MTTR is not "Mean Time to Reboot"

Lori MacVittie 缩略图
Lori MacVittie
Published March 14, 2019

Fail fast is the mantra of speed today. Whether DevOps or business, the premise of operating in a digital economy demands uptime as close to perfect as you can get it.

While the theory of this philosophy is good, in practice the result is often just more failure. By not focusing on finding the root cause (MTTR) and instead just on assuring availability (uptime), we're losing valuable data at unprecedented rates. Face it - when uptime is all you care about, MTTR becomes Mean-time-to-Reboot instead of Mean-Time-to-Resolution. And without a resolution - a reason for the downtime - you can't prevent it from happening again.

This approach is detrimental to the business.

You see, you aren't dropping packets, you're dropping parts of pennies. And as the classic criminal trope of siphoning off fractions of pennies from transactions to build up millions teaches us, every fraction of a penny counts. Every second in which a component, a service, a server fails to respond, you're losing value - both experiential and existential. Consumers won't stand for poor performance or downtime, and business ledgers can't tolerate either, either.

And if you know anything about throughput and bandwidth, you know that the basis for both calculations lies in the packets per second that can be processed by the underlying system. That's not just true in the network, but for every component that interacts with a transaction. The app. The application services. Routers. Switches. Databases. If it has a network connection, it is bound to this same calculation and constrained by its capacity to pass packets.


The speed of today's networks ensures that we're doing just that at a rate of millions of packets per second. Business transactions, of course, are primarily conducted via a (literal) web of HTTP transactions, each one passing information crucial to conducting business. The number of packets required to conduct a transaction depend on the amount of data required. The average packet carries 1500 bytes of data (that's the MTU). So if an HTTP-based message carrying a JSON payload that represents a transaction requires 4500 bytes (after encryption, of course), that's about three packets. So let's be generous and say a typical digital business transaction requires five packets. A 10Gbps network can process just under 15M packets per second. Assuming enough compute capacity is available, you could then say that equates to 3M transactions. Let's assume every transaction is worth a fraction (one-third) of a penny. That's $1M per second.

Now, no one actually processes transactions at that speed or volume. Even Visa - who inarguably processes data at rates most enterprises don’t require - claims its capacity is about 24,000 transactions per second. Assuming the same value of those transactions - one third of a penny - that's still $8,000 per second.

The point being that failure in the transaction chain comprised of routers, switches, network and application service infrastructure, app infrastructure, and components is A Very Bad Thing™. It's costly, because a failure means packets aren't being processed, and neither are the pennies they represent. And there is no part of the digital economy that does not rely on packets being passed.

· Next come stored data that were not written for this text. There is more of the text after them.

Pb3O4 (P42/mbc); revTPSS; average volume per atom: 18.9 Å3/atom [experimental value: volume 18.20 Å³/atom (293 K, diffraction)]
β-lithium metagallate; DFT (PBE); average volume per atom: 11.2 Å3/atom [experimental value: volume 10.75 Å³/atom (diffraction)]
β-silver monoiodide (P6_3mc, no. 186); DFT-LDA; average volume per atom: 32.0 Å3/atom [experimental value: volume 34.03 Å³/atom (diffraction)]
tetragonal lead(II) titanate (P4mm, no. 99); SCAN; average volume per atom: 13.1 Å3/atom [experimental value: volume 12.67 Å³/atom (158 K, diffraction)]
Rh (Fm-3m); r²SCAN+rVV10; average volume per atom: 13.6 Å3/atom [experimental value: volume 13.75 Å³/atom (diffraction)]
monoclinic Al4W (Cm, no. 8); r²SCAN+D3; average volume per atom: 15.6 Å3/atom
Cu3Au-type Au3Pd; MACE-MPA-0 (a learned potential that was trained on PBE), at its own relaxed structure and not DFT's; average volume per atom: 17.3 Å3/atom
phenacite-type trigermanium tetranitride; BLYP; average volume per atom: 13.1 Å3/atom
rhombohedral SbI3 (R-3); SCAN; average volume per atom: 43.4 Å3/atom [experimental value: volume 42.20 Å³/atom (diffraction)]
triclinic Ba6Al4B14O33 (P-1, no. 2); r²SCAN+rVV10; average volume per atom: 12.4 Å3/atom [experimental value: volume 12.44 Å³/atom (290 K, diffraction)]
cubic cerium(III) nitride (CeN) (Fm-3m, no. 225); r²SCAN+rVV10; average volume per atom: 16.2 Å3/atom [experimental value: volume 15.73 Å³/atom (diffraction)]
stannite-type copper cobalt tin sulphide; DFT (PBE); average volume per atom: 19.7 Å3/atom [experimental value: volume 19.63 Å³/atom (diffraction)]
Cr3Si (Pm-3n); OFR2; average volume per atom: 11.2 Å3/atom [experimental value: volume 11.81 Å³/atom (diffraction)]
monoclinic calcium gadolinium oxoborate (Ca4GdO(BO3)3) (Cm, no. 8); r2SCAN meta-GGA; average volume per atom: 12.5 Å3/atom [experimental value: volume 12.49 Å³/atom (diffraction)]
NASICON-type RbTi2P3O12; PBEsol, at 300 K with vibrations, on the crystal relaxed again in that; average volume per atom: 13.3 Å3/atom [experimental value: volume 12.97 Å³/atom (295 K, diffraction)]
CuSO4 (Pnma); LAK; average volume per atom: 11.5 Å3/atom [experimental value: volume 11.36 Å³/atom (diffraction)]
fcc nickel; HSE06+D3; average volume per atom: 10.3 Å3/atom [experimental value: volume 10.94 Å³/atom (diffraction)]
rhombohedral elemental sulfur; rVV10; average volume per atom: 23.3 Å3/atom [experimental value: volume 24.10 Å³/atom (diffraction)]
W10O29 (P2/m); MS2; average volume per atom: 13.8 Å3/atom [experimental value: volume 13.67 Å³/atom (diffraction)]
orthorhombic bismuth selenide iodide (BiSeI) (Pnma, no. 62); PBE+D3; average volume per atom: 31.9 Å3/atom [experimental value: volume 32.34 Å³/atom (293 K, diffraction)]
cubic elemental lithium (Li) (Im-3m, no. 229); AM05; average volume per atom: 20.6 Å3/atom [experimental value: volume 21.61 Å³/atom (293 K, diffraction)]
AlB2-type TiB2 (P6/mmm); PET-MAD (a learned potential that was trained on r²SCAN), at its own relaxed structure and not DFT's; average volume per atom: 8.5 Å3/atom [experimental value: volume 8.55 Å³/atom (diffraction)]
FeB-type YPt (Pnma); DFT (PBEsol); average volume per atom: 21.4 Å3/atom
hexagonal SnIrZr (P-62c, no. 190); vdW-DF3-opt2; average volume per atom: 19.1 Å3/atom [experimental value: SnIrZr (P-62m): volume 18.88 Å³/atom (diffraction)]
orthorhombic barium magnesium tetrafluoride (BaMgF4) (Cmc2_1, no. 36); r²SCAN+D4; average volume per atom: 14.4 Å3/atom [experimental value: volume 14.53 Å³/atom (250 K, diffraction)]
hexagonal Bi5Ti3Cs (P6/mmm, no. 191); HSE06+D3; average volume per atom: 27.7 Å3/atom
tetragonal Au2Y (I4/mmm, no. 139); B3LYP; average volume per atom: 22.0 Å3/atom
Bi2Ge3O9 (P63/m); r2SCAN meta-GGA; average volume per atom: 15.1 Å3/atom [experimental value: volume 14.86 Å³/atom (diffraction)]
Heusler GaVCo2; r²SCAN+D3; average volume per atom: 11.5 Å3/atom [experimental value: volume 12.08 Å³/atom (diffraction)]
trigonal Zn2EuP2 (P-3m1, no. 164); revPBE; average volume per atom: 20.4 Å3/atom
orthorhombic KYTe2O6 (Pnma, no. 62); r2SCAN meta-GGA; average volume per atom: 17.6 Å3/atom [experimental value: volume 17.39 Å³/atom (298 K, diffraction)]
β-yttrium(III) fluoride; vdW-DF3-opt2; average volume per atom: 12.0 Å3/atom [experimental value: volume 11.96 Å³/atom (diffraction)]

The answer thus far is in the "fail fast" mantra - just spin up a new instance of X or Y or Z or whatever component failed. But that component failed *for a reason* and it is of the utmost importance that the reason is uncovered and addressed. Quickly. Because there are still expensive seconds between failure and restoration that cost business value. If it failed once, it's likely to fail again. And again.


This is why visibility is so critical to success in the digital economy. Because it is visibility that enables all the ops to find and remediate the cause of failure. Unfortunately, it is visibility that is often sacrificed for speed. Not literal speed of transactions, but time to value. In our rush to get apps to market faster and more frequently, we have not adequately invested in enabling the visibility necessary to mitigate failure.

In fact, one might argue that the "fail fast" philosophy of DevOps is a response to that failure. Without the ability to find and address the cause of failure, DevOps has determined it's better to restore availability than waste time. That ability is growing more and more elusive as organizations adopt multi-cloud approaches to deploying applications.

In 2018, the multi-cloud challenge of visibility was cited by fewer than one-third (31%) In 2019, that jumped to more than one-third (39%) to tie with performance and security as top challenges for multi-cloud. Visibility is a critical component of the over-arching "observability" that brings together monitoring, analytics, and alerting to provide valuable insights into the state of a system at any time. That's particularly important during a failure, because the state of the system is spread across multiple IT fiefdoms that may or may not enable sharing of information that can quickly lead to a resolution instead of just a reboot.

The ability of a service mesh to add value through distributed tracing is an excellent example of enabling visibility. But we need to extend that to include the entire chain of application services that scale and secure the applications executing in a containerized world. And that includes distributed components and applications running in public cloud that may be part of the execution chain. Visibility across environments, infrastructure, and applications is required to find and address issues that cause downtime or poor performance.

Visibility is imperative to enable organizations to return to measuring success on MTTResolution rather than MTTReboot.